- [WHAT THIS TASK INVOLVES]: Beneath this line is the data. Output exactly the lines from the line with "Se 4.253 7 -15.349" to the line with "Ga 3.709 9.858 -12.572", both ends included, and nothing more.

(Beginning of DATA EXTRACTS)

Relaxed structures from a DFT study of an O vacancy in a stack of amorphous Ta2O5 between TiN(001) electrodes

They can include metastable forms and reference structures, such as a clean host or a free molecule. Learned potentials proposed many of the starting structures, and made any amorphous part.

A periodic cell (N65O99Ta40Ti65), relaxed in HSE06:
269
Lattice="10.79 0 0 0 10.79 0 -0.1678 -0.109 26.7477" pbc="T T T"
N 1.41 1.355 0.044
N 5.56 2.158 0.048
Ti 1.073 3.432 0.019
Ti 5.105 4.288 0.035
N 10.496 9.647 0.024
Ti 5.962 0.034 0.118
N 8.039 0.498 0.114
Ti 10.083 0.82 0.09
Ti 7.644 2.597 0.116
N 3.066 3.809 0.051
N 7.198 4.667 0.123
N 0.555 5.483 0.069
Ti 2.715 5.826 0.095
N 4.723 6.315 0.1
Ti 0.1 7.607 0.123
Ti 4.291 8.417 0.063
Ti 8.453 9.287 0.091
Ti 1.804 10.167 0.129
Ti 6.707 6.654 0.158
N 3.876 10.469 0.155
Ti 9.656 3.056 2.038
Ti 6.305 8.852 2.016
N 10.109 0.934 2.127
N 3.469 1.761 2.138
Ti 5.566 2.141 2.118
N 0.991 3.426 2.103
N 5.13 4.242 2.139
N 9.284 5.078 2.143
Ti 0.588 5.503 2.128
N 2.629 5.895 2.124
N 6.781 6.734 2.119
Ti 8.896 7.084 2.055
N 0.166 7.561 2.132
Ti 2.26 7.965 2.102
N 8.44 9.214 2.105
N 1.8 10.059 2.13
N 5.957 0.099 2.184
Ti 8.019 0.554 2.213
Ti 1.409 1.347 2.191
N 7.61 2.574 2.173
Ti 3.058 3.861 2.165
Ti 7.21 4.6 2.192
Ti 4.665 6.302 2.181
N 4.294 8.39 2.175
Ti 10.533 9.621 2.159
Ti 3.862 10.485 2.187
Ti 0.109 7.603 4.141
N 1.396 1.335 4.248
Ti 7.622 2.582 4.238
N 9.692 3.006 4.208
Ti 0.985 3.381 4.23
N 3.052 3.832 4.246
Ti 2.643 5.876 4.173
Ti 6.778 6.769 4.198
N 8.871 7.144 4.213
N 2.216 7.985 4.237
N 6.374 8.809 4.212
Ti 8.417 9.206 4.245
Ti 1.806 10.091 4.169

(End of DATA EXTRACTS)
(Beginning of DATA EXTRACTS)

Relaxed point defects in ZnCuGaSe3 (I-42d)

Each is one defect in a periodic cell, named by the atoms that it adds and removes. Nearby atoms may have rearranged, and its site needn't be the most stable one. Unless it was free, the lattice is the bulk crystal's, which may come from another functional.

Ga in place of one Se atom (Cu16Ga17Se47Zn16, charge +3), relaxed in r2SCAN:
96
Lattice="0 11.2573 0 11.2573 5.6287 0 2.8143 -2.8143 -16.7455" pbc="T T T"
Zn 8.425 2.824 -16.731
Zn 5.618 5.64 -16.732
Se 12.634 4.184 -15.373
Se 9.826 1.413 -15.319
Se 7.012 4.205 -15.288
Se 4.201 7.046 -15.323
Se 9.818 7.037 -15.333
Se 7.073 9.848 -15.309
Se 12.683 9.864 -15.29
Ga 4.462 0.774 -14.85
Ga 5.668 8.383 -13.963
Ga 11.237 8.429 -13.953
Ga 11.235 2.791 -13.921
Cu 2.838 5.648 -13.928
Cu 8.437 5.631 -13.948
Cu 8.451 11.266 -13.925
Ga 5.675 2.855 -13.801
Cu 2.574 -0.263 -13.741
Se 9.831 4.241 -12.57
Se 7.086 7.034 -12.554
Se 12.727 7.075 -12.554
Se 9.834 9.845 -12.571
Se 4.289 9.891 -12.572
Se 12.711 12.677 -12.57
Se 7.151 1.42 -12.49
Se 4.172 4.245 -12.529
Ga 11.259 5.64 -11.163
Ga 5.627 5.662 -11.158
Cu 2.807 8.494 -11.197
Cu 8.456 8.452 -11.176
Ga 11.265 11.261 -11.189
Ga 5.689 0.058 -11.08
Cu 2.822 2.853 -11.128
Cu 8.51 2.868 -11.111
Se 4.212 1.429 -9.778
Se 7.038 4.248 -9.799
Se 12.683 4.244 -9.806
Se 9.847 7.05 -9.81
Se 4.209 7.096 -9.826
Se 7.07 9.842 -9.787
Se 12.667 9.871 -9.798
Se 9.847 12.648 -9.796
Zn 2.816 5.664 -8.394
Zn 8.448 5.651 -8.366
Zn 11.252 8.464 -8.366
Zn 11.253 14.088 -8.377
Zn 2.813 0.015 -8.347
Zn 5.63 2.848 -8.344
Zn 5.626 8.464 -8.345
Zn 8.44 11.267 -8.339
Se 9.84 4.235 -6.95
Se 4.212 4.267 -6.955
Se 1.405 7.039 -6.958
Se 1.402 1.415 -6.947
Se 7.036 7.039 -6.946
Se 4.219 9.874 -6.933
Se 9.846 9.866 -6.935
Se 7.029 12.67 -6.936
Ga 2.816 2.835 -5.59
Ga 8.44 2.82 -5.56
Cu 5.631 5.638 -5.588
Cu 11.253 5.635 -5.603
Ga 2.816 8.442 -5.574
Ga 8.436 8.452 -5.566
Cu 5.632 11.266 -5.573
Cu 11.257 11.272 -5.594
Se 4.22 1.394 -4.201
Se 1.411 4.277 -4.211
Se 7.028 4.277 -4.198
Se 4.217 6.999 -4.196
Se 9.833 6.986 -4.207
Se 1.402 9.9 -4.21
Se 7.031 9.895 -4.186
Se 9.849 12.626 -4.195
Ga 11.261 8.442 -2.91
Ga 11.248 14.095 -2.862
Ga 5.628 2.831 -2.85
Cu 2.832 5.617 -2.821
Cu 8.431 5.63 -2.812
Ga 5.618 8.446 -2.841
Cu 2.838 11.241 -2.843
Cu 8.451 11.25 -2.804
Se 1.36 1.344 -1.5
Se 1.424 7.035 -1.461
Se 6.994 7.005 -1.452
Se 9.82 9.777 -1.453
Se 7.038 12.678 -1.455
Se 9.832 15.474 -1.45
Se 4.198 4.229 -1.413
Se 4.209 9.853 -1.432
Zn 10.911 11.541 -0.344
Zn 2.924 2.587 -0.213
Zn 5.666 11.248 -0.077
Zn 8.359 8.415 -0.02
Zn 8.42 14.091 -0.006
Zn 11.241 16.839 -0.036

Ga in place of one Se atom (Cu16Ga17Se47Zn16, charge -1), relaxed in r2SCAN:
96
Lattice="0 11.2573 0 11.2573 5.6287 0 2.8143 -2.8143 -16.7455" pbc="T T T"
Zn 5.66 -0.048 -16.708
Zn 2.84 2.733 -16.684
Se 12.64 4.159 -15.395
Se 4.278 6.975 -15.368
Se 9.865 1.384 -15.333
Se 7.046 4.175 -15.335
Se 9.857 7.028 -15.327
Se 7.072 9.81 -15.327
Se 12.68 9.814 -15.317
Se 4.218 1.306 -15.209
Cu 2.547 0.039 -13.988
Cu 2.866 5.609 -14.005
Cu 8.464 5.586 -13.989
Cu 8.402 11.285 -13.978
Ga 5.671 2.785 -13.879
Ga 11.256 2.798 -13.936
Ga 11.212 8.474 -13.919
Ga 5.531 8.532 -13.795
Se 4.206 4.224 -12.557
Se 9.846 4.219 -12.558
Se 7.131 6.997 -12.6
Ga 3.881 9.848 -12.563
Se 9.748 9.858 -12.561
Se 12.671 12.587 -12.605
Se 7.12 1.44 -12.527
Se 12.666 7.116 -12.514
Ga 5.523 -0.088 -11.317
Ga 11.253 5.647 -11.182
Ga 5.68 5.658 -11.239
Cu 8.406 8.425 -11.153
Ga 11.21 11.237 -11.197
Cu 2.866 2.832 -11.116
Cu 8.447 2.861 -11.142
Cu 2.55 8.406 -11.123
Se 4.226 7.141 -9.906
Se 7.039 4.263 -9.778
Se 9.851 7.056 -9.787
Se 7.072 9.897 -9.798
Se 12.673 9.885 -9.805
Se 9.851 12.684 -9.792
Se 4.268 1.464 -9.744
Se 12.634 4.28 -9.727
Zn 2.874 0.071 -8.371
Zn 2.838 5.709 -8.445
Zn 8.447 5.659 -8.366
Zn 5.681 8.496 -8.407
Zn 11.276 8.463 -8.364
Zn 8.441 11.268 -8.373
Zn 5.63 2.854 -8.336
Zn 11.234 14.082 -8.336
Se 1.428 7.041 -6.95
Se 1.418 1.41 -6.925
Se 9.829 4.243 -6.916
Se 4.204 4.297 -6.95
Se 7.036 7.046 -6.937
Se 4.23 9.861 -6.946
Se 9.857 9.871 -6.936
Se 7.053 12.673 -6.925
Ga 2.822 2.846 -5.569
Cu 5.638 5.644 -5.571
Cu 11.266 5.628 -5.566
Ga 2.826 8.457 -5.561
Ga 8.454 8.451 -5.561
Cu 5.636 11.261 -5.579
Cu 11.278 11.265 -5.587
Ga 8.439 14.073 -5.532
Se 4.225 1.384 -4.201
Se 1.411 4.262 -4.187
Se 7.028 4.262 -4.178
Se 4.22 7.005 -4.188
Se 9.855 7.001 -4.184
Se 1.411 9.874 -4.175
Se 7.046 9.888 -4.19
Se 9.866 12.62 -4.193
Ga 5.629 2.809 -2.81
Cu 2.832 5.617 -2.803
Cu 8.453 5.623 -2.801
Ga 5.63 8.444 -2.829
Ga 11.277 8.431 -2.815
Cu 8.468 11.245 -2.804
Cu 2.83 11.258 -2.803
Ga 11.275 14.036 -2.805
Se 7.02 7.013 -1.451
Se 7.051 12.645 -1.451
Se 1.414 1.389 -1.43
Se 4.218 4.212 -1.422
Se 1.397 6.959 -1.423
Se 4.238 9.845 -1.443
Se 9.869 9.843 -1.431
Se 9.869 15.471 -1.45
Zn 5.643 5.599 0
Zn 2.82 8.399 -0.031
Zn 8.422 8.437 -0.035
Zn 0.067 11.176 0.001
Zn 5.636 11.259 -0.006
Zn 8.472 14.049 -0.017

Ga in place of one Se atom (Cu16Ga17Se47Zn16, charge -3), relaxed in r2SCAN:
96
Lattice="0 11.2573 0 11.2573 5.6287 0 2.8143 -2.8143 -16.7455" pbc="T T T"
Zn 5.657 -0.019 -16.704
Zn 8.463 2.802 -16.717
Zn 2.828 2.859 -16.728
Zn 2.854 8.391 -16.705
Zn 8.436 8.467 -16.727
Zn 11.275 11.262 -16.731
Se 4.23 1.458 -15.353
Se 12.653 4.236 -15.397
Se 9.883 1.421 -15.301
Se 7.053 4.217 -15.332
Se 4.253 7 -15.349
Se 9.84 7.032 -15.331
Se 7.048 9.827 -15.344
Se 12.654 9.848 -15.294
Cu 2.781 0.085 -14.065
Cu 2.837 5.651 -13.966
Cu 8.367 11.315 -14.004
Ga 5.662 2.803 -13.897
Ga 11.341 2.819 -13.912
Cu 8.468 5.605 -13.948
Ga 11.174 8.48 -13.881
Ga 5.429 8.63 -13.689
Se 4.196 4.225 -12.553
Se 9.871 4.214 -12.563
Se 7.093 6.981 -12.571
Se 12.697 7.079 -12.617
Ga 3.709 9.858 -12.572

(End of DATA EXTRACTS)
(Beginning of DATA EXTRACTS)

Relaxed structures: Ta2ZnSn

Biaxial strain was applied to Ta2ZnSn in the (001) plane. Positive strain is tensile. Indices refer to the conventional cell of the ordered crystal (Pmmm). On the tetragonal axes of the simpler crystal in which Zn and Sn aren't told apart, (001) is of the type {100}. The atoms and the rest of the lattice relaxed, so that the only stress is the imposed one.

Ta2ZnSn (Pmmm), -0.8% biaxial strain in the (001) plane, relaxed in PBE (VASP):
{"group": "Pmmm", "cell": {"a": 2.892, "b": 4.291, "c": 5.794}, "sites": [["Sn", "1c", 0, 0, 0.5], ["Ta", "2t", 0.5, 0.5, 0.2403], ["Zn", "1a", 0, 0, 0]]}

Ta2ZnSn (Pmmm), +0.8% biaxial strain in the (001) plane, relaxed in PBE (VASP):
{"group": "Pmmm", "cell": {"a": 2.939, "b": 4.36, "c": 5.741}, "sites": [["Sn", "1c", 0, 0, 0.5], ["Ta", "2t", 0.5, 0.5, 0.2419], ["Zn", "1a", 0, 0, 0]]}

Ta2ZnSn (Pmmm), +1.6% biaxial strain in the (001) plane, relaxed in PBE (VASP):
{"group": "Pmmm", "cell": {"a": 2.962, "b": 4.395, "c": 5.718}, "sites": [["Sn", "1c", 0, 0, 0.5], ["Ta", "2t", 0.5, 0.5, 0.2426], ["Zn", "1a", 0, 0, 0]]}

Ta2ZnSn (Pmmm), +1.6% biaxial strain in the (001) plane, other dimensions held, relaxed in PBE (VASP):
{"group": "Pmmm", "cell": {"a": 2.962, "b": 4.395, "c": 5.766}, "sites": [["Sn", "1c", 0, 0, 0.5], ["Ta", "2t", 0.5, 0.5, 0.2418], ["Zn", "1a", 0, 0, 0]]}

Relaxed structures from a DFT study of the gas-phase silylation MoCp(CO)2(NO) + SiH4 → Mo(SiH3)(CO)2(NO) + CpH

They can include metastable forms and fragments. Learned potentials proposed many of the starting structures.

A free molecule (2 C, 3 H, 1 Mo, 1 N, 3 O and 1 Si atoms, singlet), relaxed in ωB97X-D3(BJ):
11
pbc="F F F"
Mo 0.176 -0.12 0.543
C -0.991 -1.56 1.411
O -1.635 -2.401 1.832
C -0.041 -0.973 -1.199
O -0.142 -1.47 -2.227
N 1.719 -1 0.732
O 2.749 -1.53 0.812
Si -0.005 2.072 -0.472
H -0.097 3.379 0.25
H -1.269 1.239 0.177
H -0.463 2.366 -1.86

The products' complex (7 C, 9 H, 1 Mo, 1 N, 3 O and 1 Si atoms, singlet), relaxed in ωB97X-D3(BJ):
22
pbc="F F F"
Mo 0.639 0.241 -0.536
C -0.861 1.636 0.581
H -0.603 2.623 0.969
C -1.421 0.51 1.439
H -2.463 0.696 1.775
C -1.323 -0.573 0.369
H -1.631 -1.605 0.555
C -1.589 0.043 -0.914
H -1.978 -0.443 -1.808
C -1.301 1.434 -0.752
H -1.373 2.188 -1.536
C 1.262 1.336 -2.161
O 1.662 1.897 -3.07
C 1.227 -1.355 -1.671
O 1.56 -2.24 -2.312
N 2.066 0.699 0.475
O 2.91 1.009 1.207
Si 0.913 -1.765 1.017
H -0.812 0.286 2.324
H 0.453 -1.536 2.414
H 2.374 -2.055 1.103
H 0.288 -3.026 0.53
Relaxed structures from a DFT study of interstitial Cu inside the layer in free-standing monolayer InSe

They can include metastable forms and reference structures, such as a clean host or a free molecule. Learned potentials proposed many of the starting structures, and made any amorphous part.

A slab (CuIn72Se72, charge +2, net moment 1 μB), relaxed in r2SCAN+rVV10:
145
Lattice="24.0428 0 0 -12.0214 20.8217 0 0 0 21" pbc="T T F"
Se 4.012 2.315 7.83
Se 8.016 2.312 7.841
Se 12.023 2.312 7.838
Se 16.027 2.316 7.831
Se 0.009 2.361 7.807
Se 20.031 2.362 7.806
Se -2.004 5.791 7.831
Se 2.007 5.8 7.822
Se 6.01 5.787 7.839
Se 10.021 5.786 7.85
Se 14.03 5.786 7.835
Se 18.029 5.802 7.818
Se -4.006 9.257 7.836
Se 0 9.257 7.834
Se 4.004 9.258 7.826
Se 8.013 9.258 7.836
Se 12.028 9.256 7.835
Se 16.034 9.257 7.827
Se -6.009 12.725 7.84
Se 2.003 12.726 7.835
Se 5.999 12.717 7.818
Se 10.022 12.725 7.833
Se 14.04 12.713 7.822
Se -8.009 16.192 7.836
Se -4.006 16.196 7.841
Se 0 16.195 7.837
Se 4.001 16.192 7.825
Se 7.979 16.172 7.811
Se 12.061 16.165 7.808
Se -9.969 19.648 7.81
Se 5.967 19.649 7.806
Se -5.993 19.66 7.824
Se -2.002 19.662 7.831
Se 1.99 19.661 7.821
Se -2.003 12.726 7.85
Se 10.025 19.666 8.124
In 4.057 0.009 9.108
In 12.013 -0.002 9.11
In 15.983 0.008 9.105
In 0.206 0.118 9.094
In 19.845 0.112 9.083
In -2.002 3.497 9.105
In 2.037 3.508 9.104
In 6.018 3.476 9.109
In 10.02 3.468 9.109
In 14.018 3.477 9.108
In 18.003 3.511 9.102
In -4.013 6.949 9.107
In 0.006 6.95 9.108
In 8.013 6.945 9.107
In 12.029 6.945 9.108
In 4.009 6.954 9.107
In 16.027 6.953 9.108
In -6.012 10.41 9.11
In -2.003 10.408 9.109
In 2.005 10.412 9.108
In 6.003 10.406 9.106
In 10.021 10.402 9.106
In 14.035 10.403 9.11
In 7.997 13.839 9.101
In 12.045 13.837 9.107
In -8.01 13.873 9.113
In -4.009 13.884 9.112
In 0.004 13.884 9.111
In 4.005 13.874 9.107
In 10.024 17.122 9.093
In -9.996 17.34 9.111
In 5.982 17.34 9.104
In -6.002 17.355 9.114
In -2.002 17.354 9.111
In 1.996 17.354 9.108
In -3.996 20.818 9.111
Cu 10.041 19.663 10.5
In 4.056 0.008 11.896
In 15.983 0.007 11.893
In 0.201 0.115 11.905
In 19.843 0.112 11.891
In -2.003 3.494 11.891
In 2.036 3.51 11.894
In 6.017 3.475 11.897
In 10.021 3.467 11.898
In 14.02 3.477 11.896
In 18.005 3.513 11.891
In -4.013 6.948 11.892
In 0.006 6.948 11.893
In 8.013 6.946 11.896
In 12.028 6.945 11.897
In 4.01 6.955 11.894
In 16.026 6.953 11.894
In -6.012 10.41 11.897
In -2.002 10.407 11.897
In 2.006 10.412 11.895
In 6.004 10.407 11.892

(End of DATA EXTRACTS)

- [YOUR SOLUTION]:
Se 4.253 7 -15.349
Se 9.84 7.032 -15.331
Se 7.048 9.827 -15.344
Se 12.654 9.848 -15.294
Cu 2.781 0.085 -14.065
Cu 2.837 5.651 -13.966
Cu 8.367 11.315 -14.004
Ga 5.662 2.803 -13.897
Ga 11.341 2.819 -13.912
Cu 8.468 5.605 -13.948
Ga 11.174 8.48 -13.881
Ga 5.429 8.63 -13.689
Se 4.196 4.225 -12.553
Se 9.871 4.214 -12.563
Se 7.093 6.981 -12.571
Se 12.697 7.079 -12.617
Ga 3.709 9.858 -12.572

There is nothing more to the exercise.